Commit: c3b5c35a651398c251a767913304faff2e6f032a brings in support for migrating runs of contiguous insertions to the same move destination. All the tests in CodeMotionAnalysisExtensionTest
now pass, although there is still that subtle breakage seen by manual inspection of the merge output mentioned in the comment above to worry about...
MainTest
is down to a single failure in MainTest.twoFilesSwappingAroundWithModificationsToBoth
. The test MainTest.anEditAndADeletionPropagatingThroughAFileCondensation
now passes, that was the one that required insertion propagation, so that's good.

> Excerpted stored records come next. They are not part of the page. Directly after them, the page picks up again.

{"formula": "Ti2SiO6", "sg": "P42/mnm", "xc": "r2SCAN", "E_form [eV per atom]": -3.12}
{"formula": "Mo2Si2N5", "sg": "P63/mmc", "xc": "r2SCAN", "E_form [eV per atom]": -0.94}
{"formula": "α-disodium molybdate", "xc": "r2SCAN", "E_form [eV per atom]": -2.24, "measured": "formation enthalpy -1468 kJ/mol (298.15 K, solution calorimetry)"}
{"formula": "nickel monohydride", "sg": "F-43m", "xc": "PBE", "E_form [eV per atom]": -0.02, "measured": "NiH (Fm-3m): formation enthalpy -4.4 kJ/mol"}
{"formula": "LiNaSe", "sg": "Pnma", "xc": "r²SCANh", "E_form [eV per atom]": -1.39}
{"formula": "P2Se3", "sg": "Cm", "xc": "vdW-DF3-opt2", "E_form [eV per atom]": 0.02}
{"formula": "tantalum oxide trifluoride", "sg": "Cmcm", "xc": "r2SCAN", "E_form [eV per atom]": -3.42}
{"formula": "AsHCl2", "sg": "P212121", "xc": "r²SCAN+D4", "E_form [eV per atom]": -0.55}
First-principles data

## the gas-phase reaction SnH3(NHtBu) → SnH3(NH2) + Me2C=CH2
ωB97M-V//PBE0-D3(BJ) results
remark: not checked against measurements
enthalpy of activation at 298 K (one step): 273.6 kJ/mol
one-step free-energy barrier, ΔG‡, at T = 298 K and p = 1 bar: 273 kJ/mol
one-step free-energy barrier, ΔG‡, at T = 500 K and p = 1 bar: 273 kJ/mol
one-step free-energy barrier, ΔG‡, at T = 700 K and p = 1 bar: 272 kJ/mol

## atomic F adsorbed on α-cristobalite SiO2(101) with 4.9 OCH3 per nm², coverage 0.61 per nm², reacted: HF (with H from the surface, unbound)
ωB97M-V//r²SCAN+rVV10 results
remark: not checked against measurements; other products may be lower
energy change on reactive adsorption of the gas-phase molecule (negative if exothermic): -2.01 eV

Calculations on the (100) surface of Cd5STe4 (I-4m2) (6.8 Å film) with DFT (PBEsol) yield an IP of 5.22 eV.

With optB88-vdW, we obtain for the (1 0 0) facet of Ag2GeTe3 (Imm2) (8.9 Å thick film) an IP of 5.02 eV.

With HISS+SOC, we obtain for the (0 1 0) facet of GaSrP (Pnma) (9.1 Å thick film) an IP of 3.36 eV.

With r2SCAN+rVV10, we obtain for a 2D sheet of PbGeI4 (C2/m) (1-layer) an IP of 6.33 eV.

With DFT (PBEsol), we obtain for the (0001) surface of MgMn2F6 (R-3) (20.3 Å film) (remark: doubtful: the cell's symmetry or starting geometry may have kept it from a lower structure) an IP of 6.26 eV.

Hopefully the outstanding failure in MainTest
is the same as the one in CodeMotionAnalysisExtensionTest.merge
...
Also need to tidy up what I did in commit 864fc64ee444fae89a7132c1d4b2b53d142fc0c3 and merge the tidyup in...
Reviewing the logs of the MainTest.twoFilesSwappingAroundWithModificationsToBoth
revealed that there was a latent bug in MatchesContext
- when a conflict is was resolved in favour of a straight insertion with a propagated change, the insertion was not examined as a potential move destination.

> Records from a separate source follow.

CuBe2GaTe4 (space group Pc) was studied in HSE06+D3, where its formation enthalpy equals -0.4 eV atom⁻¹. Within r²SCAN+rVV10, rhombohedral bismuth antimonide (space group R3m, No. 160) is found to have a formation enthalpy of 0.0 eV atom⁻¹. Within r²SCAN, trigonal NiTi4Te8 (space group P3m1, No. 156) is found to have a formation enthalpy of -0.7 eV atom⁻¹. Within r²SCAN+U, orthorhombic NiAlCrO4 (space group Imma, No. 74) is found to have a formation enthalpy of -2.4 eV atom⁻¹. SrCu16Be7SnSi7Te32 (space group P-42m) was studied in r²SCANh, where its formation enthalpy equals -0.3 eV atom⁻¹. Within r²SCAN, monoclinic Ge2SiO6 (space group P21/c, No. 14) is found to have a formation enthalpy of -2.2 eV atom⁻¹. Within r²SCAN, elpasolite Cs2KAlF6 (space group Fm-3m, No. 225) is found to have a formation enthalpy of -3.5 eV atom⁻¹. orthorhombic Sr3As4 (space group Fdd2, No. 43) was studied in r²SCAN+rVV10, where its formation enthalpy equals -1.2 eV atom⁻¹.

Compound; Space group; Case; Functional; Remark; Result; experiment
FeCoPdAu; Pmmm, orthorhombic; on the lattice of FeCoPdNi; revPBE; -; net moment 1.20 μB/atom; -
MgO; -; -; LDA; -; volume 9.0 Å³/atom; volume 9.34 Å³/atom (diffraction)
beta-Sn; I41/amd; +1.5% biaxial strain in the (001) plane; CHGNet 0.3.0 (machine-learned potential); -; "energy relative to the unstrained cell 1.261 meV/atom; mean in-plane stress, positive in tension 0.437 GPa"; -
TiNbGe2; Amm2, orthorhombic; +0.75% biaxial strain in the (100) plane; LDA; doubtful: it includes the strain energy of another functional's geometry; energy relative to the unstrained cell 3.565 meV/atom; -
FeMnCuNi; Pmmm, orthorhombic; on the lattice of FeMnPdNi; PW91; -; net moment 1.78 μB/atom; -
Fe4CoMn; Pm, monoclinic; -; PET-OMat-S (machine-learned potential); -; bulk modulus 162 GPa; -
SnGe2Si3N8; Pm, monoclinic; +1% uniaxial strain along [001]; PBE; -; "lowest optical phonon at the zone centre (negative if imaginary) 88.25 cm⁻¹; mean electronic relative permittivity 5.001; long-wavelength refractive index (mean over directions) 2.236"; -
Ni2InSb; P21; at 9 GPa; LDA (VWN); -; calculated band gap 0.00 eV; -
Sc2AlN3; P-3m1, trigonal; -; HSEsol; -; calculated smallest direct gap 2.966 eV; -
NbSe2; -; freestanding sheet; PBEsol; -; work function 5.57 eV; -
cubic TiC; -; at 3 GPa; revTPSS; without LO-TO splitting; top optical phonon 566 cm-1; -
PbGe3Se2Te2; C2/m, monoclinic; -; PBE; doubtful: it includes the strain energy of another functional's geometry; energy of formation -0.19 eV/atom; -
w-BN; P6_3mc, hexagonal; +0.75% biaxial strain in the (0001) plane; HSE06@PBE; -; calculated band gap 6.64 eV; unstrained BN (hexagonal, P63/mmc): band gap 5.95 eV (single crystal, direct, estimated from experiment)
Li4Nb3Mn3Te2O16; Cm, monoclinic; -2.4% uniaxial strain along [010]; PBE; not the ground state; volume 12.5 Å³/atom; -
In3Ga2P5; R3m, rhombohedral; -; PBEsol; -; lowest optical phonon at the zone centre (negative if imaginary) 40.85 cm⁻¹; -
AlC; P63/mmc; -; PBEsol; -; "density 2.848 g/cm³; mean distance to the nearest neighbour 2.006 Å; lattice constant a 3.475 Å; lattice constant c 4.349 Å; mean distance from the Al site to its 5 nearest neighbours 2.073 Å"; -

Work done in d3569853e97168127a1b834070718bcbd0606f57 and fe944ce84294af5d4d8182e3ed265918793ffff2 addresses that, and merging it in via b0ff57abf492bbff6adf0e5d2c047c360672b42a fixes all the failures.
Great!
Still got the subtle merge breakage in CodeMotionAnalysisExtensionTest.merge
, though. One crumb of comfort is that it only manifests when the minimum match size goes below 6 - otherwise the merge looks good.
Think I'll take it as it is for now, so on to the tidying up...

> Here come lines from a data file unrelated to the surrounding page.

Calculated properties

Formula & Symmetry & System & Method & Result \\
\hline
La$_2$Ge$_3$Te$_5$Se$_5$ & #31 & wavelength: 633, thickness: 10 & r2SCAN, from the optical spectrum & conduction-electron plasma energy 5.06 eV \\
Ag2PbO2 & C2/c & temperature: 300 & Boltzmann equation in r2SCAN & isotropic average of the lattice thermal conductivity at 300 K at the r2SCAN level 2.36 W m-1 K-1; lowest directional κ$_L$ at 300 K (r2SCAN, phonon BTE) 1.73 W m-1 K-1; highest-to-lowest directional ratio of lattice thermal conductivity κ$_l$ at 300 K obtained by solving the BTE with r2SCAN force constants 1.76; mean ratio of phonon line width to phonon frequency at 300 K (DFT-BTE, r2SCAN) 2.37 %; Wigner coherence term as a fraction of the total lattice thermal conductivity at 300 K (r2SCAN, Boltzmann transport) 7.15 % \\
In$_2$HgPtPd$_2$ & #26 & - & DFT (r2SCAN) & width of the hyperbolic energy window 0.00 eV; C* 9; CIE L* 72; colour coordinate a* 8; yellowness (b*) 3; lowest principal plasma energy 6.14 eV \\
Bi$_2$NbRb$_7$Sb$_2$ & #74 & - & r2SCAN+rVV10 & largest eigenvalue of κ$_{lat}$ (r2SCAN, phonon BTE, T = 300 K) 0.53 W m-1 K-1 \\
Ba2Sr3P3H & Cm & - & r2SCAN+rVV10 & ΔH$_f$ -1.20 eV atom⁻¹ \\
Ge2SiAs & R-3m & - & r2SCAN+rVV10 & ΔH$_f$ 0.00 eV atom⁻¹ \\
NiCo$_2$P$_2$O$_8$ & #12 & - & r2SCAN+U & maximum atomic magnetic moment μ$_{max}$ 2.63 μB; magnetic polarization J 0.00 T; FM stabilisation energy against the most favourable competing order -6 meV per magnetic atom \\
FeTa$_4$P & #124 & - & DFT (r2SCAN) & K$_0$ 230 GPa \\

DFT results

We ran DFT-r2SCAN on YRhPb [P4/nmm, #129] and found that its theoretical band gap is 0.0 eV.
We ran PET-OMAD-S (machine-learned potential) on Zn2SnSiN4 [I-4] and found that its volume is 12 Å³/atom.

{"formula": "WMoS3Te", "sg": "P3m1", "case": "+1.5% biaxial strain in the (0001) plane", "xc": "PBE0@PBE", "theoretical min. direct gap [eV]": 2.221}
{"formula": "AsBaCeNaO6", "sg": "F-43m, No. 216", "xc": "PBE0", "theoretical min. direct gap [eV]": 4.422}
{"formula": "SSeZn2", "sg": "P-4m2, No. 115", "xc": "WC", "theoretical min. direct gap [eV]": 1.325}
{"formula": "MoTe4W", "sg": "P-6m2, No. 187", "xc": "PBE+SOC", "theoretical min. direct gap [eV]": 0.635}
{"formula": "CaSrTi2O6", "sg": "P4/mmm", "xc": "revPBE", "theoretical min. direct gap [eV]": 2.045}
{"formula": "thortveitite-type In2Ge2O7", "sg": "C2/m", "case": "-1.6% uniaxial strain along [100]", "xc": "DFT (PBE)", "theoretical min. direct gap [eV]": 1.873, "experiment": "unstrained In2Ge2O7 (C2/m): band gap = 4.43 eV"}
{"formula": "AlGa2P3", "sg": "P3m1, No. 156", "case": "-1% biaxial strain in the (11-20) plane", "xc": "PBE0@PBE", "theoretical min. direct gap [eV]": 3.335}
{"formula": "BaBiCl8La", "sg": "C2, No. 5", "case": "+2% uniaxial strain along [010], other dimensions held", "xc": "HSE06@PBE", "theoretical min. direct gap [eV]": 4.391}
{"formula": "C2SiSn", "sg": "R3m, No. 160", "xc": "HSE06@PBE", "theoretical min. direct gap [eV]": 3.090}
{"formula": "AlSb", "sg": "F-43m", "case": "+4.5% biaxial strain in the (111) plane, other dimensions held", "xc": "PBE0", "theoretical min. direct gap [eV]": 1.985, "experiment": "unstrained AlSb (F-43m): smallest direct gap = 2.3 eV"}
{"formula": "Ge7Si", "sg": "Pmm2, No. 25", "case": "-3% biaxial strain in the (100) plane", "xc": "HSE06 hybrid DFT", "remark": "doubtful: the step to a band edge, which was taken from another method's bands, may not hold here", "theoretical min. direct gap [eV]": 0.522}
{"formula": "AlBInN3", "sg": "P21, No. 4", "xc": "r2SCAN meta-GGA", "theoretical min. direct gap [eV]": 2.988}
{"formula": "Sc2LuAlO6", "sg": "P-6m2", "xc": "r2SCAN0", "theoretical min. direct gap [eV]": 6.364}
{"formula": "Bi2Ge2Te5", "sg": "Cm, No. 8", "case": "-3% uniaxial strain along [010]", "xc": "HSE06@PBE", "theoretical min. direct gap [eV]": 0.790}
{"formula": "LaLuSc2O6", "sg": "I-42m", "xc": "DFT (PBE)", "theoretical min. direct gap [eV]": 3.457}
{"formula": "KLiS2", "sg": "P63/mmc", "xc": "DFT (PBE)", "theoretical min. direct gap [eV]": 0.803}
{"formula": "Be3Cd3S5Se", "sg": "P3m1, No. 156", "case": "+2% uniaxial strain along [0001]", "xc": "PBEsol+D3", "theoretical min. direct gap [eV]": 1.311}
{"formula": "Al2AsP", "sg": "R3m, No. 160", "case": "-3% uniaxial strain along [0001]", "xc": "HSE06@PBE", "theoretical min. direct gap [eV]": 2.705}
{"formula": "NbO8Sc2Ta", "sg": "P2, No. 3", "xc": "DFT (PBEsol)", "theoretical min. direct gap [eV]": 3.694}
{"formula": "GeSb2SeTe3", "case": "free-standing 2D crystal, -0.5% biaxial strain in its plane", "xc": "HSE06@PBE", "theoretical min. direct gap [eV]": 0.786}
{"formula": "rutile-type F2Ni", "xc": "DFT-LDA", "theoretical min. direct gap [eV]": 0.771, "experiment": "band gap = 9.0 eV"}
{"formula": "wurtzite GeSi", "sg": "P63mc, No. 186", "case": "-0.8% biaxial strain in the (0001) plane", "xc": "GW (G0W0@PBE)", "theoretical min. direct gap [eV]": 1.063}
{"formula": "BaF2", "sg": "P-62m, No. 189", "xc": "HSE06@PBE", "theoretical min. direct gap [eV]": 8.594, "experiment": "BaF2 (fluorite, Fm-3m): smallest direct gap = 11.0 eV (single crystal, Γ15-Γ1 interband transition, above exciton peak, reflection spectra)"}
{"formula": "N4PbSi2", "sg": "P21/m, No. 11", "xc": "DFT (PBE)", "theoretical min. direct gap [eV]": 1.031}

Tidying up done, merged to main
in f3b353220f1fad04064b4dc99b2d16210e72b71e.
Don't forget to amend MatchesContextTest
to assert on the insertions detected during a merge...
Oh drat - doing the manual test discussed here: https://github.com/sageserpent-open/kineticMerge/issues/30#issuecomment-2106144845 causes the merge to overflow the stack.
Now, does this mean the merge should be rewritten to use continuations / trampolining, or turned into a proper dynamic programming algorithm, working bottom-up, or should the gap filling process be tuned to make fewer sections?
The prefix / suffix matching idea might be useful here...
Got a clumsy workaround for the stack overflow in 6abf07fa5293d2f21e524c1ad350904b7e653b3e, this will do as a proof-of-concept for now.
Looking at the results of the manual merge from #30 etc makes me wonder whether it is better to be more cautious about splitting up the gaps; again the prefix/suffix matching comes to mind.
Probably time for another ticket for that one - have raised #43.
Noticed that MatchesContext
wasn't recording all left- and right-insertions, again those insertions caused by resolution of an edit versus delete or edit versus edit conflict were only partially updating the MergeResultDetectingMotion
. Tests were written, and made to pass in: aedc282e5d802f3082dd2b605694bfc81378ce6f, which main
now references.
This went out in release 1.2.0, Git commit SHA: 4d1935beef2b5923417904895884de8c2e749c6e.
Git commit SHA: d5df1eb361b6c9a1e90fbe85d41142780e17274a bodges the test
MainTest.anEditAndADeletionPropagatingThroughAFileCondensation
so as to allow a closing brace in some Java code to be matched across the base and right sides of the merge.If this isn't done, the closing brace, being a single character, is not matched - so on the right side that adds a method definition in front of it, the method definition and the closing brace become a single inserted section. The closing brace in the base is thrown away by the merge, and the inserted section is migrated to its new home - but with the extraneous closing brace.
That results in a merge that doesn't compile and looks weird.
Need to revert d5df1eb361b6c9a1e90fbe85d41142780e17274a and find a way of making the test pass as is.